The photocatalytic conversion of CO₂ into value-added chemicals represents a sustainable pathway for solar energy storage and carbon emission mitigation. Understanding the atomic-level mechanisms is crucial for designing efficient photocatalysts. This work provides the first systematic comparison of how Ru, Rh and Ag cocatalysts differentially modulate the electronic structure of NaTaO₃ and dictate distinct CO₂ reduction reaction (CO₂RR) pathways, revealing metal-specific mechanistic fingerprints. All three systems (Ru@NaTaO₃, Rh@NaTaO₃ and Ag@NaTaO₃) exhibit negative formation energies, confirming their thermodynamic feasibility. Metal decoration significantly reduces the work function by 0.58–0.65 eV, facilitating interfacial charge transfer and the occurrence of the photocatalytic reduction reaction.
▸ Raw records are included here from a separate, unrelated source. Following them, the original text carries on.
Neural-network predictions for known or invented materials.

At the ML-HSE06+SOC level, the interface of Zn0.6875Mg0.3125S with In0.4375Al0.5625As0.4375P0.5625, strained to GaAs (001) (remark: this method failed a lab check) shows a conduction band offset of In0.4375Al0.5625As0.4375P0.5625 with respect to Zn0.6875Mg0.3125S of 0.00 eV.

According to ML-HSE06+SOC, the interface of In0.4375Ga0.5625As0.5625P0.4375 with In0.3125Al0.125Ga0.5625P, strained to AlP (001) (remark: this method failed a lab check) has a conduction band offset of In0.3125Al0.125Ga0.5625P with respect to In0.4375Ga0.5625As0.5625P0.4375 of 0.20 eV.

At the ML-HSE06+SOC level, In0.25Al0.75N/Mg0.25Zn0.75O on GaN(10−10) (remark: this method failed a lab check) shows a conduction band offset of Mg0.25Zn0.75O with respect to In0.25Al0.75N of -0.11 eV.

According to ML-HSE06+SOC, the interface of In0.1875Ga0.8125As0.375P0.625 with In0.3125Al0.5Ga0.1875P, strained to In0.425Ga0.575As (001) (remark: this method failed a lab check) has a conduction band offset of In0.3125Al0.5Ga0.1875P with respect to In0.1875Ga0.8125As0.375P0.625 of 0.08 eV.

According to ML-HSE06+SOC, the interface of InAs with In0.1875Al0.8125As, strained to InAs (110) (remark: this method failed a lab check) has a conduction band offset of In0.1875Al0.8125As with respect to InAs of 0.79 eV.

According to ML-HSE06+SOC, the interface of Al0.875Ga0.125Sb with AlAs0.5P0.5, strained to InAs (110) (remark: this method failed a lab check) has a conduction band offset of AlAs0.5P0.5 with respect to Al0.875Ga0.125Sb of -0.76 eV.

According to ML-HSE06+SOC, the interface of In0.3125Ga0.6875As with ZnSe, strained to Ge (110) (remark: this method failed a lab check) has a conduction band offset of ZnSe with respect to In0.3125Ga0.6875As of 0.31 eV.

At the ML-HSE06+SOC level, the interface of AlAs0.8125P0.1875 with In0.5Al0.5P, strained to GaAs (001) (remark: this method failed a lab check) shows a conduction band offset of In0.5Al0.5P with respect to AlAs0.8125P0.1875 of 0.09 eV.

According to ML-HSE06+SOC, the interface of Si0.03125Ge0.96875 with In0.125Al0.75Ga0.125P0.8125Sb0.1875, strained to In0.1875Al0.1875Ga0.625As (110) (remark: this method failed a lab check) has a conduction band offset of In0.125Al0.75Ga0.125P0.8125Sb0.1875 with respect to Si0.03125Ge0.96875 of 0.22 eV.

According to ML-HSE06+SOC, MgSe0.8125Te0.1875/In0.25Al0.75P0.5Sb0.5 on GaSb(001) (remark: this method failed a lab check) has a conduction band offset of In0.25Al0.75P0.5Sb0.5 with respect to MgSe0.8125Te0.1875 of -0.27 eV.

At the ML-HSE06+SOC level, the interface of In0.9375Ga0.0625As with Al0.375Ga0.625Sb, strained to Zn0.125Cd0.875Se (001) (remark: this method failed a lab check) shows a conduction band offset of Al0.375Ga0.625Sb with respect to In0.9375Ga0.0625As of 1.26 eV.

At the ML-HSE06+SOC level, the interface of Al0.6875Ga0.3125As with Al0.0625Ga0.9375P, strained to GaAs (110) (remark: this method failed a lab check) shows a conduction band offset of Al0.0625Ga0.9375P with respect to Al0.6875Ga0.3125As of -0.14 eV.

According to ML-HSE06+SOC, the interface of In0.1875Ga0.8125P with GaAs0.5P0.5, strained to GaAs (001) (remark: this method failed a lab check) has a conduction band offset of GaAs0.5P0.5 with respect to In0.1875Ga0.8125P of 0.07 eV.

At the ML-HSE06+SOC level, InAs/Hg0.5625Zn0.4375S0.375Te0.625 on Al0.875Ga0.125Sb(001) (remark: this method failed a lab check) shows a conduction band offset of Hg0.5625Zn0.4375S0.375Te0.625 with respect to InAs of 0.27 eV.

At the ML-HSE06+SOC level, the interface of GaAs with In0.0625Al0.9375As0.5625P0.4375, strained to In0.125Al0.875P (110) (remark: this method failed a lab check) shows a conduction band offset of In0.0625Al0.9375As0.5625P0.4375 with respect to GaAs of -0.35 eV.

At the ML-HSE06+SOC level, the interface of In0.5Ga0.5As0.5P0.5 with Al0.5Ga0.5Sb, strained to In0.375Al0.625As (001) (remark: this method failed a lab check) shows a conduction band offset of Al0.5Ga0.5Sb with respect to In0.5Ga0.5As0.5P0.5 of 0.52 eV.

At the ML-HSE06+SOC level, the interface of In0.5Al0.5As0.4375P0.5625 with AlSb, strained to InP (001) (remark: this method failed a lab check) shows a conduction band offset of AlSb with respect to In0.5Al0.5As0.4375P0.5625 of 0.16 eV.

At the ML-HSE06+SOC level, the interface of In0.1875Ga0.8125As0.5625P0.4375 with AlAs, strained to Si0.25Ge0.75 (110) (remark: this method failed a lab check) shows a conduction band offset of AlAs with respect to In0.1875Ga0.8125As0.5625P0.4375 of -0.08 eV.

At the ML-HSE06+SOC level, CdS0.75Te0.25/Al0.75Ga0.25P0.3125Sb0.6875 on GaSb(110) (remark: this method failed a lab check) shows a conduction band offset of Al0.75Ga0.25P0.3125Sb0.6875 with respect to CdS0.75Te0.25 of 0.89 eV.

According to ML-HSE06+SOC, the interface of In0.375Al0.125Ga0.5As0.9375P0.0625 with AlAs0.4375Sb0.5625, strained to GaAs0.3125Sb0.6875 (110) (remark: this method failed a lab check) has a conduction band offset of AlAs0.4375Sb0.5625 with respect to In0.375Al0.125Ga0.5As0.9375P0.0625 of 0.94 eV.

According to ML-HSE06+SOC, the interface of InP with AlAs0.375Sb0.625, strained to In0.625Al0.375As (001) (remark: this method failed a lab check) has a conduction band offset of AlAs0.375Sb0.625 with respect to InP of 0.68 eV.

At the ML-HSE06+SOC level, the interface of CdS with Zn0.3125Cd0.6875Se, strained to ZnTe (001) (remark: this method failed a lab check) shows a conduction band offset of Zn0.3125Cd0.6875Se with respect to CdS of 0.03 eV.

According to ML-HSE06+SOC, In0.125Ga0.875As/AlAs on Al0.5Ga0.5As(001) (remark: this method failed a lab check) has a conduction band offset of AlAs with respect to In0.125Ga0.875As of 0.26 eV.

According to ML-HSE06+SOC, the interface of Ge with Hg0.3125Zn0.375Mg0.3125S0.6875Se0.3125, strained to Si0.1875Ge0.8125 (001) (remark: this method failed a lab check) has a conduction band offset of Hg0.3125Zn0.375Mg0.3125S0.6875Se0.3125 with respect to Ge of -0.38 eV.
Within ML-r2SCAN+rVV10, tetragonal SnMnTl2Se4 in #121 (temperature: 300 K) is found to have a monoisotopic lattice thermal conductivity of 0.47 W/m·K.
Within ML-r2SCAN+rVV10, cubic Ac4SiS8 in #216 is found to have an average LTC at 300 K excluding isotope scattering, from r2SCAN Boltzmann transport calculations of 2.13 W/m·K.
monoclinic RuDyBa2O6 in #9 (temperature: 300 K) was studied in ML-r2SCAN meta-GGA, where its monoisotopic lattice thermal conductivity equals 2.32 W/m·K.
orthorhombic SnAl2Mg3Ge2N8 in #31 (temperature: 300) was studied in ML-r2SCAN meta-GGA, where its average LTC at 300 K excluding isotope scattering, from r2SCAN Boltzmann transport calculations equals 63 W/m·K.
Within ML-r2SCAN meta-GGA, monoclinic TiU2Sr2N2O7 in #15 (temperature: 300 K) is found to have a monoisotopic lattice thermal conductivity of 2.61 W/m·K.
Within ML-r2SCAN+rVV10, hexagonal Sn4Ag3CuIn4Te12 in #173 (temperature: 300 K) is found to have a monoisotopic lattice thermal conductivity of 0.60 W/m·K.
Within ML-r2SCAN meta-GGA, monoclinic Tl2Na2B10O17 in #15 is found to have an average LTC at 300 K excluding isotope scattering, from r2SCAN Boltzmann transport calculations of 0.96 W/m·K.
Within ML-r2SCAN meta-GGA, K2Pt3S4 in Fddd (at 300 K) is found to have a monoisotopic lattice thermal conductivity of 1.87 W/m·K.
tetragonal CuHgO in #139 (temperature: 300 K) was studied in ML-r2SCAN meta-GGA, where its monoisotopic lattice thermal conductivity equals 2.82 W/m·K.
LiHo3Ru2O8F2 in C2/c was studied in ML-r2SCAN meta-GGA, where its average LTC at 300 K excluding isotope scattering, from r2SCAN Boltzmann transport calculations equals 3.3 W/m·K.
Within ML-r2SCAN+rVV10, tetragonal ordered In0.5Ga0.5Sb in #115 (temperature: 300) is found to have an average LTC at 300 K excluding isotope scattering, from r2SCAN Boltzmann transport calculations of 14.7 W/m·K.
Within ML-r2SCAN meta-GGA, monoclinic VZnBiO5 in #14 (temperature: 300 K) is found to have a monoisotopic lattice thermal conductivity of 1.82 W/m·K.
triclinic SrCaBaAsP in #2 (temperature: 300 K) was studied in ML-r2SCAN+rVV10, where its monoisotopic lattice thermal conductivity equals 1.26 W/m·K.
tetragonal HgCu2GeS4 in #82 was studied in ML-r2SCAN+rVV10, where its average LTC at 300 K excluding isotope scattering, from r2SCAN Boltzmann transport calculations equals 1.41 W/m·K.
Within ML-r2SCAN meta-GGA, triclinic Re2Mo10ThPbTe4S12 in #2 (temperature: 300) is found to have an average LTC at 300 K excluding isotope scattering, from r2SCAN Boltzmann transport calculations of 1.09 W/m·K.
Within ML-r2SCAN+U, NiPtF6 in R-3 (at 300 K) is found to have a monoisotopic lattice thermal conductivity of 11.6 W/m·K.
Within ML-r2SCAN meta-GGA, triclinic MgCa10Ba2As2P6 in #2 is found to have an average LTC at 300 K excluding isotope scattering, from r2SCAN Boltzmann transport calculations of 1.47 W/m·K.
trigonal Ag4AlPSe2S2 in #156 (temperature: 300 K) was studied in ML-r2SCAN meta-GGA, where its monoisotopic lattice thermal conductivity equals 0.52 W/m·K.
Within ML-r2SCAN+rVV10, tetragonal Al2Te5 in #87 (temperature: 300 K) is found to have a monoisotopic lattice thermal conductivity of 3.6 W/m·K.
Within ML-r2SCAN meta-GGA, tetragonal Pt4TiO10 in #136 (temperature: 300) is found to have an average LTC at 300 K excluding isotope scattering, from r2SCAN Boltzmann transport calculations of 38 W/m·K.
Within ML-r2SCAN meta-GGA, SrCaB2O5 in C2 (at 300 K) is found to have a monoisotopic lattice thermal conductivity of 2.48 W/m·K.
Within ML-r2SCAN+rVV10, orthorhombic In2ZnAs2I2 in #31 (temperature: 300) is found to have an average LTC at 300 K excluding isotope scattering, from r2SCAN Boltzmann transport calculations of 1.74 W/m·K.
Within ML-r2SCAN+U, monoclinic FeZnF5 in #14 (temperature: 300 K) is found to have a monoisotopic lattice thermal conductivity of 2.16 W/m·K.
Within ML-r2SCAN meta-GGA, orthorhombic BiYSiO5 in #61 (temperature: 300 K) is found to have a monoisotopic lattice thermal conductivity of 2.69 W/m·K.
orthorhombic Ga3AcSrO7 in #35 (temperature: 300 K) was studied in ML-r2SCAN meta-GGA, where its monoisotopic lattice thermal conductivity equals 1.55 W/m·K.
LiMg2YSe4 in I-4 (temperature: 300) was studied in ML-r2SCAN meta-GGA, where its average LTC at 300 K excluding isotope scattering, from r2SCAN Boltzmann transport calculations equals 4.1 W/m·K.
Fe2CuSiHgF13 in Cc (at 300 K) was studied in ML-r2SCAN+U, where its monoisotopic lattice thermal conductivity equals 1.10 W/m·K.
cubic HfMnBa2O6 in #225 (temperature: 300 K) was studied in ML-r2SCAN+U, where its monoisotopic lattice thermal conductivity equals 11.3 W/m·K.
monoclinic CsYCaBaTe4 in #10 (temperature: 300) was studied in ML-r2SCAN meta-GGA, where its average LTC at 300 K excluding isotope scattering, from r2SCAN Boltzmann transport calculations equals 1.97 W/m·K.
tetragonal As2P2S7 in #129 (temperature: 300 K) was studied in ML-r2SCAN+rVV10, where its monoisotopic lattice thermal conductivity equals 1.07 W/m·K.
monoclinic SnCdRb2S4 in #15 (temperature: 300 K) was studied in ML-r2SCAN meta-GGA, where its monoisotopic lattice thermal conductivity equals 0.43 W/m·K.
rhombohedral yttrium indium oxide in #148 (temperature: 300) was studied in ML-r2SCAN meta-GGA, where its average LTC at 300 K excluding isotope scattering, from r2SCAN Boltzmann transport calculations equals 11.1 W/m·K.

The Ru and Rh cocatalysts demonstrate superior CO₂ adsorption and activation compared to Ag, primarily because the upshifted d-band center strengthens reactant binding. The analysis on density of states demonstrates that Ru and Rh deposition creates metallic states within the bandgap, while Ag preserves the semiconductor characteristics through valence band hybridization. Our mechanistic studies demonstrate that the product selectivity is cocatalyst-dependent. Ru- and Rh-modified NaTaO₃ promote deep reduction to CH₄ with limiting potentials of −0.75 eV and −0.51 eV, respectively. Meanwhile, Ag modification favors the 2e⁻ pathway to CO with a limiting potential of −0.43 eV. Distinct reaction pathways (CH₄ vs. CO production) can be correlated with metal-specific electronic properties. This work elucidates the structure–activity relationships of transition metal cocatalysts in the photocatalytic CO₂RR, establishing fundamental design principles for developing high-efficiency NaTaO₃-based photocatalysts.